What you are asked to do — According to the Jeep Grand Cherokee Trailhawk review, how large is the vehicle's cargo area in litres?

Text under study —
◇ ◇ ◇

Jeepers creepers it’s the Trailhawk

What is It?

Jeep’s Grand Cherokee Trailhawk is big, brawny and it’ll go up against Ali and Frasier combined – and win.

With a 184kW 3.0-litre diesel V6 and 570Nm of torque on tap from 2000 revs, the diesel drives all four wheels via an eight-speed auto with switchable off road modes, called Selec-Terrain – Snow, Sand, Rock, Mud, and the most commonly used mode, Auto.

And, being badged Trailhawk, it meets Jeep’s stringent off-road requirements, covering traction, articulation, ground clearance, water fording, and manoeuvrability.

With traditional bonnet blackouts, the Big Cherry is sizeable inside too, especially the cargo area at 782 litres.

It’s been refined slightly from the previous model, with a trimmer, slimmer looking bumper and grille, and lower air-intake that houses a forward facing camera.

When I say big, try 4828mm long, 1943mm wide and an imposing 1792mm high – with a massive 2915mm wheelbase.


What’s it cost?

There’s more than a few shekels involved, but not as many as you might think.

Jeep lists the Trailhawk at $78,229 drive away, with business rego a bit more – but there’s no extra impost for premium paint.

The range itself kicks off at $50,269 for the entry level Laredo 4×2 with a 3.0-litre V6 petrol engine.

What you get from Trailhawk is Jeep’s legendary off-road ability and a well appointed cabin that is functional ahead of stylish.

◇ ◇ ◇

Extracted information —
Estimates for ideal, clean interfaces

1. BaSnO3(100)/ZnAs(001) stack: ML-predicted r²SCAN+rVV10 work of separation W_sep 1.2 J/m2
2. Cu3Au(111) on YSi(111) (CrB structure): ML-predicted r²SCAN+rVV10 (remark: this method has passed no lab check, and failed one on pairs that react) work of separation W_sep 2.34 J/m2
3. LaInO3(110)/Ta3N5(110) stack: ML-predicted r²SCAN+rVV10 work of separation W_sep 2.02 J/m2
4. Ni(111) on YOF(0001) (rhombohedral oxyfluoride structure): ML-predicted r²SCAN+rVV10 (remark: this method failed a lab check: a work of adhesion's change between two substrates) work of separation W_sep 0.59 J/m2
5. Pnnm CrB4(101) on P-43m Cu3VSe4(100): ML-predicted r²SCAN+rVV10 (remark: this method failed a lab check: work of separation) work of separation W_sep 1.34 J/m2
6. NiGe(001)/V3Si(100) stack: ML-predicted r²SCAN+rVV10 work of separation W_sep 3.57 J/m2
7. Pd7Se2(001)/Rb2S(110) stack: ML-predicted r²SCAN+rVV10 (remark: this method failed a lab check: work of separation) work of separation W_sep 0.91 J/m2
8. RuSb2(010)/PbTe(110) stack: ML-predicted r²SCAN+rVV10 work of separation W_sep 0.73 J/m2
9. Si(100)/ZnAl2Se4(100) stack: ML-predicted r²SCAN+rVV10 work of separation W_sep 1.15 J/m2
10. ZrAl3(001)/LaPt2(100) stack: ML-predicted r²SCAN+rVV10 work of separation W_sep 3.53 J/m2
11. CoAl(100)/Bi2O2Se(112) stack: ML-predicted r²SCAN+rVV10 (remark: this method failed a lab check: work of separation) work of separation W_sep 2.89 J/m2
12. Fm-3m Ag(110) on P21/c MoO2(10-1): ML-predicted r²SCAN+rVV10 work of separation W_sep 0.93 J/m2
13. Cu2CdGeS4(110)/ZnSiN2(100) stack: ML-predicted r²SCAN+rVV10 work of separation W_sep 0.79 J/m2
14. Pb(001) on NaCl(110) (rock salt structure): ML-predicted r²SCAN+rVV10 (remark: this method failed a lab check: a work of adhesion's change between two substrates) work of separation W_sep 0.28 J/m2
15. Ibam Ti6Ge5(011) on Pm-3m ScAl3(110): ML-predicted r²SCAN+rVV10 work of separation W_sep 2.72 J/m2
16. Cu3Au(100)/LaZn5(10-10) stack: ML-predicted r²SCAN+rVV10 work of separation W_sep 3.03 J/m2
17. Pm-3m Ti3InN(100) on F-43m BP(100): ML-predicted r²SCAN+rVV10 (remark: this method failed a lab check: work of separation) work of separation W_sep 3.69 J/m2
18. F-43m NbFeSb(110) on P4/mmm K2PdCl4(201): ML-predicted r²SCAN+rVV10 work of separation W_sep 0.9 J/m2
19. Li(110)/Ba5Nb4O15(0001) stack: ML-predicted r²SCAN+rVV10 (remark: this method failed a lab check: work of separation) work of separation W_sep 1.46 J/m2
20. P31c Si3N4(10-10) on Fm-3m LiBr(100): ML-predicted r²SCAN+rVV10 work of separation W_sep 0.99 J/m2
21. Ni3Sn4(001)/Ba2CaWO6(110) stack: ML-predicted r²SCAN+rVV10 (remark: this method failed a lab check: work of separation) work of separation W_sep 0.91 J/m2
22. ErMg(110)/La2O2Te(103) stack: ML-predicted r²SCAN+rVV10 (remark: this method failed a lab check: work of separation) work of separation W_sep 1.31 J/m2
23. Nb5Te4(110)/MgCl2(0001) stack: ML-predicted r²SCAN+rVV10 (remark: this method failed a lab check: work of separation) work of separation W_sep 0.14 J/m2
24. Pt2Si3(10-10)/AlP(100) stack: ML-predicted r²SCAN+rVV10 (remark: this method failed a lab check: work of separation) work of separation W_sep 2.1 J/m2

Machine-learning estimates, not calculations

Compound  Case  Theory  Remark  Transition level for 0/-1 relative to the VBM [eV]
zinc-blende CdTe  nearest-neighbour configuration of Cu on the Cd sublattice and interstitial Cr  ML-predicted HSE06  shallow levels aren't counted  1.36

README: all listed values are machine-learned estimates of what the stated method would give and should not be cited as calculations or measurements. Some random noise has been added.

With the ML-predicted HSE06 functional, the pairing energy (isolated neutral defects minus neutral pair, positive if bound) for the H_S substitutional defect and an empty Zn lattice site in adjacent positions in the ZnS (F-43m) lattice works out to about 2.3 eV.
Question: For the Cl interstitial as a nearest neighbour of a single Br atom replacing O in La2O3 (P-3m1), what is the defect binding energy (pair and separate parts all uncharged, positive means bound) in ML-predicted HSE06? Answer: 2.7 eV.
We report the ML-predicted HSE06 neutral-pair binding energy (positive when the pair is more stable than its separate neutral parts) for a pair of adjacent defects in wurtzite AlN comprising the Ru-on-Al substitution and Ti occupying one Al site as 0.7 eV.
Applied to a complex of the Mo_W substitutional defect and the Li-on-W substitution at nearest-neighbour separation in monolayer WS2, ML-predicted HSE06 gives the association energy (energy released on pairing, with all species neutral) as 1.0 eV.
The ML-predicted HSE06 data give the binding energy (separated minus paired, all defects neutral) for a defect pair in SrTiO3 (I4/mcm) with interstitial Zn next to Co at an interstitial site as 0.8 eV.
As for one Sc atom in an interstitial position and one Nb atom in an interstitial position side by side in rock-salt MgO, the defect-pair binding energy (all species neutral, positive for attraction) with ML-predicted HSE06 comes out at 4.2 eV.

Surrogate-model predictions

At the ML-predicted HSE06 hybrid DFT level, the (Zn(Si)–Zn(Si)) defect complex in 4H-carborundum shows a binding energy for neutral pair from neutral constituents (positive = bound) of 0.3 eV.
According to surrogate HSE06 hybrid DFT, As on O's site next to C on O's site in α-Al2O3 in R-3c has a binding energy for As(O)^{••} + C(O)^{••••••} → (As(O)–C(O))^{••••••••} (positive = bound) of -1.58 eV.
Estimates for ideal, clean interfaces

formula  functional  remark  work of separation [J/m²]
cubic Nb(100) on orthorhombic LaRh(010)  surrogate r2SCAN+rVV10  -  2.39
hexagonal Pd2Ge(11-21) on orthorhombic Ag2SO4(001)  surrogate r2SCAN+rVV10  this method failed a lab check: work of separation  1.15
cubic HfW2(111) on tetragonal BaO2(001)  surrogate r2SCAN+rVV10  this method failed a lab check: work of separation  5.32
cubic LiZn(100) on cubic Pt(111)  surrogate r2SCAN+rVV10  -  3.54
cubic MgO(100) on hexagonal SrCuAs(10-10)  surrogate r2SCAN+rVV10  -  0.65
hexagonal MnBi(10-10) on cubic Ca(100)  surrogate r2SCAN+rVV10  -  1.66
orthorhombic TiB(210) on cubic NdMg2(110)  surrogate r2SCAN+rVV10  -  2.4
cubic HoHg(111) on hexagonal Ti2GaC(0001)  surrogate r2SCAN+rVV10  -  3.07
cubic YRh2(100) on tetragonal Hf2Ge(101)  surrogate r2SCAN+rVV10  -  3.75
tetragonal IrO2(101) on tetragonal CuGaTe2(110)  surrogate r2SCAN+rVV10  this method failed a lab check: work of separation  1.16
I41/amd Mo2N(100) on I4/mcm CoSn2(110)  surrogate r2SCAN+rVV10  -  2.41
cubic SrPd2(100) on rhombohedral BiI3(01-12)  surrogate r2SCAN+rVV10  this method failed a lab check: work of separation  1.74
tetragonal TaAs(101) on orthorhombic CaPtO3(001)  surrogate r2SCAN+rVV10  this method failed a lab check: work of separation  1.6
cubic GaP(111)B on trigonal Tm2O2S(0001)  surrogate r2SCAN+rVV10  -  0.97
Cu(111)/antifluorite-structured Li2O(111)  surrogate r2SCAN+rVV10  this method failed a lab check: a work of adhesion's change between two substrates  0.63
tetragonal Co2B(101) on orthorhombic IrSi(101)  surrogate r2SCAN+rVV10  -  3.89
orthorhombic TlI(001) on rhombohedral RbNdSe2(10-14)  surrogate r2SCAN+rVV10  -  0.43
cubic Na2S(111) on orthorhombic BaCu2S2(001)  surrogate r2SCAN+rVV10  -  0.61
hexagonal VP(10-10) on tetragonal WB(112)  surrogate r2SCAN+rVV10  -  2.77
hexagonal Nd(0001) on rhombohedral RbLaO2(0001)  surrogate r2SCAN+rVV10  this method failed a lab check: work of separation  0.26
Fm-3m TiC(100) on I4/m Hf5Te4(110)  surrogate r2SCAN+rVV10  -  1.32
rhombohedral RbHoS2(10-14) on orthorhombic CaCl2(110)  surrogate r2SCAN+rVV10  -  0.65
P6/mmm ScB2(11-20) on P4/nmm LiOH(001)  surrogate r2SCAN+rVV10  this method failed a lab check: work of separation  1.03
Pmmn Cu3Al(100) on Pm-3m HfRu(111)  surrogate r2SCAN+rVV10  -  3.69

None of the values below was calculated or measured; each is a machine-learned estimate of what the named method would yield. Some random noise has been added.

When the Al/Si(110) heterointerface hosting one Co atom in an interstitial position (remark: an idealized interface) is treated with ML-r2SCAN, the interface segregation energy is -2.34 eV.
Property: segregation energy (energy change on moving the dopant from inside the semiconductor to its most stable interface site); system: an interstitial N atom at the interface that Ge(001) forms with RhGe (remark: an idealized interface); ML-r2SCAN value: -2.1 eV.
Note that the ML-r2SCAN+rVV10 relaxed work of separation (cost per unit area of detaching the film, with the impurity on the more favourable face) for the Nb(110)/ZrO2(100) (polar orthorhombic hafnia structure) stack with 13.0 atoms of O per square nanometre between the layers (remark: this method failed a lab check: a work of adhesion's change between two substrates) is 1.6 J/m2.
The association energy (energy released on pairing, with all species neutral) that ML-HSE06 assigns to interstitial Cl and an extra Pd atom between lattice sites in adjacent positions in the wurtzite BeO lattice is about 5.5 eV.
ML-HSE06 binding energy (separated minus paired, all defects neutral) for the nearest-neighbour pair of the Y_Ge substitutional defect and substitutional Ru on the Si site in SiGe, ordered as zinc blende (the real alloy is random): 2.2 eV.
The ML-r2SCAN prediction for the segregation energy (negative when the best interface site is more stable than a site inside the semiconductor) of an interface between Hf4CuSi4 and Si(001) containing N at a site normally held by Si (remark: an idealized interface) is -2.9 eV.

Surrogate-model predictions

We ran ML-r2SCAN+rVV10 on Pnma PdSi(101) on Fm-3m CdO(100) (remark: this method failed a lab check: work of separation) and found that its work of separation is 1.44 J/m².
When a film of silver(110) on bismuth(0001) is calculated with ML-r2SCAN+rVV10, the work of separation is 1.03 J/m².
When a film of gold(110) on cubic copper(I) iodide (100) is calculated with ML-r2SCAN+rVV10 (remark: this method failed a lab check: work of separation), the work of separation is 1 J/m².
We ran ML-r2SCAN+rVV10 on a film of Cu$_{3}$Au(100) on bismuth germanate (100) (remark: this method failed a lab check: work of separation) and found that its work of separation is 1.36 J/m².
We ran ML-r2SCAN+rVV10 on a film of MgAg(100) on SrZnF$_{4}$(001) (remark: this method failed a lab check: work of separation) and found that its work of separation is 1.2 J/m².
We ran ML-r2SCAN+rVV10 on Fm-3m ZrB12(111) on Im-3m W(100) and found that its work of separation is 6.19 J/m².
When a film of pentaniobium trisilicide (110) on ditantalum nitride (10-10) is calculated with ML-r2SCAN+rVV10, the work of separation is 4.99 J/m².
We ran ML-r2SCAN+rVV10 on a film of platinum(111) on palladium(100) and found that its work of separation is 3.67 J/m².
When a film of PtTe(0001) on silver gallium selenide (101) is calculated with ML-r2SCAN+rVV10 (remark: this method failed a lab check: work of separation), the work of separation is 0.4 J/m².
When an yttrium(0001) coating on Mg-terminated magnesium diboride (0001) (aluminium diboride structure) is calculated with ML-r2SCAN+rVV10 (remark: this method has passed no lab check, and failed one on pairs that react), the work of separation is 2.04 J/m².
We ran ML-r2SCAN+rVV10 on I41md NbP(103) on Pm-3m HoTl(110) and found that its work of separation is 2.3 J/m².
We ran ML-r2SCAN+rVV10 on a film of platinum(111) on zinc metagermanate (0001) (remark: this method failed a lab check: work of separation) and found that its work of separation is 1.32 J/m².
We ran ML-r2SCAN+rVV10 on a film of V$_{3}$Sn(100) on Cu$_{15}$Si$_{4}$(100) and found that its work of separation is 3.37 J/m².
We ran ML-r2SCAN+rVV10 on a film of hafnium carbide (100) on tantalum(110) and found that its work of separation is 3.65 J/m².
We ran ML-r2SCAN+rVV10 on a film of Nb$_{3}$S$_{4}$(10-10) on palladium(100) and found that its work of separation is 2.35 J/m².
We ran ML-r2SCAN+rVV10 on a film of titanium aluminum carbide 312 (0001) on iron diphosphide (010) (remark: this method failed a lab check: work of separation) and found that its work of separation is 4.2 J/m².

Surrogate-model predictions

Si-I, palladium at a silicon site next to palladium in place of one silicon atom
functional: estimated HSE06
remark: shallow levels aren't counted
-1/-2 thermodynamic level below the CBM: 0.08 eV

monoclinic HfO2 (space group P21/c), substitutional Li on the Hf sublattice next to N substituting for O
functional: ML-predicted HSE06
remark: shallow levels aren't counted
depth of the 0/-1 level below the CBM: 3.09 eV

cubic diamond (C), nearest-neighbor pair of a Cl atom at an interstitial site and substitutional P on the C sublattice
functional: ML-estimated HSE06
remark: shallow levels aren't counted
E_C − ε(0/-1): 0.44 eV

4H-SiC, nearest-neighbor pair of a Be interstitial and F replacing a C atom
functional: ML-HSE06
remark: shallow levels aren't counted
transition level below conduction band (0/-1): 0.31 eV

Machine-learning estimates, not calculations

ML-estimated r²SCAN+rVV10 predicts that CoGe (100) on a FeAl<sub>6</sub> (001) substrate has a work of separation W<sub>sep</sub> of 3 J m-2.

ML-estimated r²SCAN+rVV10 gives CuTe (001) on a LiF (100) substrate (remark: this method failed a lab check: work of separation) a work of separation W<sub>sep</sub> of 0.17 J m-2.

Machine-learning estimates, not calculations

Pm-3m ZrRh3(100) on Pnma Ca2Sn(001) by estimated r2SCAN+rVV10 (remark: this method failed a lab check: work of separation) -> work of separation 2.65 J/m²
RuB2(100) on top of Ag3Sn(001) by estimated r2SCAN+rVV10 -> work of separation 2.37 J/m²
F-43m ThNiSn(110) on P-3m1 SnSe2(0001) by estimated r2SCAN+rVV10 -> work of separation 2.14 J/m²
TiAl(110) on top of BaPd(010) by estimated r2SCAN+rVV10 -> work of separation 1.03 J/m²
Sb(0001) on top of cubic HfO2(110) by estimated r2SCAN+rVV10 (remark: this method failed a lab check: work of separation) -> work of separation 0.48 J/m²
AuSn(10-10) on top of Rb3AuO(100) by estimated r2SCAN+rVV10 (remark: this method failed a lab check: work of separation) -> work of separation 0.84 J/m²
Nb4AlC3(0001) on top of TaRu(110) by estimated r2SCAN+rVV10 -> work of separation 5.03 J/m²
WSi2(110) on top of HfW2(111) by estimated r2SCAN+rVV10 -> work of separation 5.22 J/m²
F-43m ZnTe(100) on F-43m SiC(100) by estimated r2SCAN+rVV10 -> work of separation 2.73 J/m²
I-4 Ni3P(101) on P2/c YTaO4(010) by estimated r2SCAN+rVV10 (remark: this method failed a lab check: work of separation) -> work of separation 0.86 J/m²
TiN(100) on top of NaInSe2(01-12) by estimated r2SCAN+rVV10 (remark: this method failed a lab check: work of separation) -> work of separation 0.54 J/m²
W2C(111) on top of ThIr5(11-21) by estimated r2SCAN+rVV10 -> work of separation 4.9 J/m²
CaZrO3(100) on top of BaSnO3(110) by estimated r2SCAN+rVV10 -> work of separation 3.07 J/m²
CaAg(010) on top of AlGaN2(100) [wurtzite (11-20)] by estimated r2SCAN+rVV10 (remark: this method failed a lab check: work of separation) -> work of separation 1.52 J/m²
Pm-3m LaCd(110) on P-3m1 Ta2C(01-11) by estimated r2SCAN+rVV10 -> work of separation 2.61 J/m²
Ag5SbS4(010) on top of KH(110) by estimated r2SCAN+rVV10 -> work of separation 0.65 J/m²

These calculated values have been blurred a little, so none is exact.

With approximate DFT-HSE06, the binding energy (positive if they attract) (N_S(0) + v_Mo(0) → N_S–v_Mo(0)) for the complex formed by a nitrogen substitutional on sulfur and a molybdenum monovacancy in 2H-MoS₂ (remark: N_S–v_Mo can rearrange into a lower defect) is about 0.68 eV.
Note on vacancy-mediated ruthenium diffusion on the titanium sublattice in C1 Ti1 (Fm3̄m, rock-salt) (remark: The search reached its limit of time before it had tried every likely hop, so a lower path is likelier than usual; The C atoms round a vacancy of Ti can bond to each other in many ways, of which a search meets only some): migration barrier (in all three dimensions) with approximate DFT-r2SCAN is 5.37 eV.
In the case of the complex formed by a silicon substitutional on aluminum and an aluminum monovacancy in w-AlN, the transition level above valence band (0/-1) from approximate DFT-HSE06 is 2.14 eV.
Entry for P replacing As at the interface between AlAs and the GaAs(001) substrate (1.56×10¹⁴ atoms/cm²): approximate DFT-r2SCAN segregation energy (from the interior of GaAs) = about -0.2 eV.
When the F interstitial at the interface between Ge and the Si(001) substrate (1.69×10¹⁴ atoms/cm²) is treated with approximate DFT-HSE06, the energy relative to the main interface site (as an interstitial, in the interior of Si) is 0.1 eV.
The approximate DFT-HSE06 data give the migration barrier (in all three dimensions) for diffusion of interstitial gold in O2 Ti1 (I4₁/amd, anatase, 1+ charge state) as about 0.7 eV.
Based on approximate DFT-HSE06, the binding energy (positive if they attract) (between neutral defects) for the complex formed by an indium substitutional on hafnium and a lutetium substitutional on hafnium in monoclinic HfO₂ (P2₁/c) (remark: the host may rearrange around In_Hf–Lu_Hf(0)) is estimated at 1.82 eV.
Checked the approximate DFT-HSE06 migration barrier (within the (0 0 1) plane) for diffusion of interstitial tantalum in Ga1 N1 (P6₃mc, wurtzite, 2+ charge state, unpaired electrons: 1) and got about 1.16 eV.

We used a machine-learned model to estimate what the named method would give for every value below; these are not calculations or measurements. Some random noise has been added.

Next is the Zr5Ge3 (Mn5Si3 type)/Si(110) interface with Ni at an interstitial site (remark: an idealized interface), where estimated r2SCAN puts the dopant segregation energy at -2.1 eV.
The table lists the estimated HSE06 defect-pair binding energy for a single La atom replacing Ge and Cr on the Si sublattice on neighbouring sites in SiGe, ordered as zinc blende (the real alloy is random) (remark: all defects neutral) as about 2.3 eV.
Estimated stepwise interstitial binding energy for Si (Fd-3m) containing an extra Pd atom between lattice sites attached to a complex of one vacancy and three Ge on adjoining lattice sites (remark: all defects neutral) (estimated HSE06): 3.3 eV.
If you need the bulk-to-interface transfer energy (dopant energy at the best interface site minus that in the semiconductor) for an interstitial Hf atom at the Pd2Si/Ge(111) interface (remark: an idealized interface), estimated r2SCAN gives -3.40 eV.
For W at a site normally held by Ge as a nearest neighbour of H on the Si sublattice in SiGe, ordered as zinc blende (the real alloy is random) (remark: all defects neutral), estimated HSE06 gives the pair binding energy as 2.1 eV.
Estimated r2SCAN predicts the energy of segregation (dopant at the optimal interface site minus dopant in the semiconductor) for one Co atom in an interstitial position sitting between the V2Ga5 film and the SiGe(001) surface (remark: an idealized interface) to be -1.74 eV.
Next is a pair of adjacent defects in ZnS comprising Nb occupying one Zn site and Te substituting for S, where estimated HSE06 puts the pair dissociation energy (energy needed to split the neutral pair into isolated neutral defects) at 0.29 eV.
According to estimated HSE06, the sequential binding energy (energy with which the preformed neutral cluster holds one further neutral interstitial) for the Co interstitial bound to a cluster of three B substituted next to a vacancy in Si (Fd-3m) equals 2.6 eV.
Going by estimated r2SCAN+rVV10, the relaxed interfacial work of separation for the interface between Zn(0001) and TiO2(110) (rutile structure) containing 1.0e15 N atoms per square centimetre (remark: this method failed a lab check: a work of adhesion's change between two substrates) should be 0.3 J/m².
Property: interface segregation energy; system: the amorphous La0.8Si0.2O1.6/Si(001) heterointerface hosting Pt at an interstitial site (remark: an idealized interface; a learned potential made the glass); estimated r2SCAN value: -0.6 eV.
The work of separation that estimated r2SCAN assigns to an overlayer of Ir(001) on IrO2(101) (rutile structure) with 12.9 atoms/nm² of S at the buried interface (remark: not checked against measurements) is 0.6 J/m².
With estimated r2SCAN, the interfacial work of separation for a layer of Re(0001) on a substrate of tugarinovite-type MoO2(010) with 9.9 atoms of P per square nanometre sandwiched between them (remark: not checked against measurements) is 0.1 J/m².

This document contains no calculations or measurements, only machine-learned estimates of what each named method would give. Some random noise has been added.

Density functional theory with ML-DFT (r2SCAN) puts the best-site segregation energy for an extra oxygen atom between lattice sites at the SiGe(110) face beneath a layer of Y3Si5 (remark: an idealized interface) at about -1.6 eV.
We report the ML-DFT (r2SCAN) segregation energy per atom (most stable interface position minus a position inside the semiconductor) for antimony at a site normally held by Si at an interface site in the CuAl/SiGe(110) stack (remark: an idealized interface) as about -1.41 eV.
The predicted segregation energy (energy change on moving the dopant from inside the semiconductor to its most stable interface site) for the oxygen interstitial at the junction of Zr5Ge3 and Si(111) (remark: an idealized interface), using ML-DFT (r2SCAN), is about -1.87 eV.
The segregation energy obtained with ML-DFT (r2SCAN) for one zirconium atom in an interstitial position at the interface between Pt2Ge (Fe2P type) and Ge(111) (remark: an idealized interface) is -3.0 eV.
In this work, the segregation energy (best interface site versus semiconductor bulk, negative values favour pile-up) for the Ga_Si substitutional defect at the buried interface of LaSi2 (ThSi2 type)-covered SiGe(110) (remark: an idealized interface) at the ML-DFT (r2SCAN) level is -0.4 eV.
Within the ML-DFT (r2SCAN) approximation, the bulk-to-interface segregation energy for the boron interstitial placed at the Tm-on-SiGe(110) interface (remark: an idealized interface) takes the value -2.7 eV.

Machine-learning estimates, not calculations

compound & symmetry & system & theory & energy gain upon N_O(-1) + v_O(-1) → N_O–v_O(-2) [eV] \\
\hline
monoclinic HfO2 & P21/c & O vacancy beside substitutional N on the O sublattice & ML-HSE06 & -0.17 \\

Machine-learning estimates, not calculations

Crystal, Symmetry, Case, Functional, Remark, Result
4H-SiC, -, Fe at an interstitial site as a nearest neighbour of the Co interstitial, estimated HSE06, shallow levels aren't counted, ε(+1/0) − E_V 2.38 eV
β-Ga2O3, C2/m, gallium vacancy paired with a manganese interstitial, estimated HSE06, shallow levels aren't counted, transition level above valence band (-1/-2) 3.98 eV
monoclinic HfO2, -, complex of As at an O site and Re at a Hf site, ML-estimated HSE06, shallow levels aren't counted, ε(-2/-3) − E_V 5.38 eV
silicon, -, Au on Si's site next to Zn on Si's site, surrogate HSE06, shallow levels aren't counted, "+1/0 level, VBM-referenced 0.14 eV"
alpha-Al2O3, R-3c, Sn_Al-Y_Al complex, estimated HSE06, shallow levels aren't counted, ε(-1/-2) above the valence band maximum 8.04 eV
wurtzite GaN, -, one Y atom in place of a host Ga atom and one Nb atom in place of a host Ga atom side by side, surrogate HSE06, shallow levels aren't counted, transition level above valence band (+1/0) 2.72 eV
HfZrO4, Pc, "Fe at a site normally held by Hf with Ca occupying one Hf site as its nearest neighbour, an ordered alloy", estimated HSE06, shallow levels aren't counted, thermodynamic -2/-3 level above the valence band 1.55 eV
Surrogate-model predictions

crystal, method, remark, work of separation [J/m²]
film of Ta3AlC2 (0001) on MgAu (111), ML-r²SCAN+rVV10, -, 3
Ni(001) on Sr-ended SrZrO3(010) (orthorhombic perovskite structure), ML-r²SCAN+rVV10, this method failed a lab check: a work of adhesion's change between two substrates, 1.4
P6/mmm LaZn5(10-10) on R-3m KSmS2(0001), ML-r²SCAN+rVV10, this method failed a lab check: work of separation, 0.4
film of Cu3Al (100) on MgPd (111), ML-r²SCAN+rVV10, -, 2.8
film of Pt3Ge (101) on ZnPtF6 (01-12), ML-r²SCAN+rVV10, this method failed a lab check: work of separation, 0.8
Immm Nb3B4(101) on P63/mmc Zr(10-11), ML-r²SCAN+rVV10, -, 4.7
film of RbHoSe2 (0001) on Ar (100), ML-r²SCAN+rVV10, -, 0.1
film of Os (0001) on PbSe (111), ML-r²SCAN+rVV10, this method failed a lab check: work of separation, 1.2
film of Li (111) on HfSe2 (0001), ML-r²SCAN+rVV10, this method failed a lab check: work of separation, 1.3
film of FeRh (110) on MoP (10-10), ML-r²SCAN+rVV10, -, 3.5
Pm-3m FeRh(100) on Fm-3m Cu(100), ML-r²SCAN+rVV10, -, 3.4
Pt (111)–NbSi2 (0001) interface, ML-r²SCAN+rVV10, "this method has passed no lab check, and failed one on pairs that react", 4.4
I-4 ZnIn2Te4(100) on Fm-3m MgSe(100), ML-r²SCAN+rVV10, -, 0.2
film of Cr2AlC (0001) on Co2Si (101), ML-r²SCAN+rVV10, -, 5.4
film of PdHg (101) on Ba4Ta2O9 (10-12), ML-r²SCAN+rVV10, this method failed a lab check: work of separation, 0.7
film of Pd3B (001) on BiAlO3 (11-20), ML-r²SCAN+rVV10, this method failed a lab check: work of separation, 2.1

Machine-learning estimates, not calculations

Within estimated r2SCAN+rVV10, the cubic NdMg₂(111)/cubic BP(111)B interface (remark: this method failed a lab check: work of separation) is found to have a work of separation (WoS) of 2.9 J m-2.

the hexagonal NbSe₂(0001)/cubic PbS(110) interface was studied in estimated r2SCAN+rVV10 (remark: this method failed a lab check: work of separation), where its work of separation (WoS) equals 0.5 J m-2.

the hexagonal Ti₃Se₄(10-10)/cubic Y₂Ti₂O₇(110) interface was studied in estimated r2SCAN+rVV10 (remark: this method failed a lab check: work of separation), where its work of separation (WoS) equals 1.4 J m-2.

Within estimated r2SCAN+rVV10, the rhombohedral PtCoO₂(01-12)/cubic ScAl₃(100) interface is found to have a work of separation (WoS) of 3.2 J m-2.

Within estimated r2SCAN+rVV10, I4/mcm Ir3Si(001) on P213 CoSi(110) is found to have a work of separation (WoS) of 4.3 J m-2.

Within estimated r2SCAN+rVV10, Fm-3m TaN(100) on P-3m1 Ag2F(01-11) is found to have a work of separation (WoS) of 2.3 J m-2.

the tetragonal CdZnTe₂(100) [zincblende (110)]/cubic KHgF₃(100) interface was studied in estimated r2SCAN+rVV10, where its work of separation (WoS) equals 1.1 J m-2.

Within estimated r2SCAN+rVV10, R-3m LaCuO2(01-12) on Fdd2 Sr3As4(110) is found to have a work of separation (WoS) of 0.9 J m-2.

◇ ◇ ◇

Solved problem — 782 litres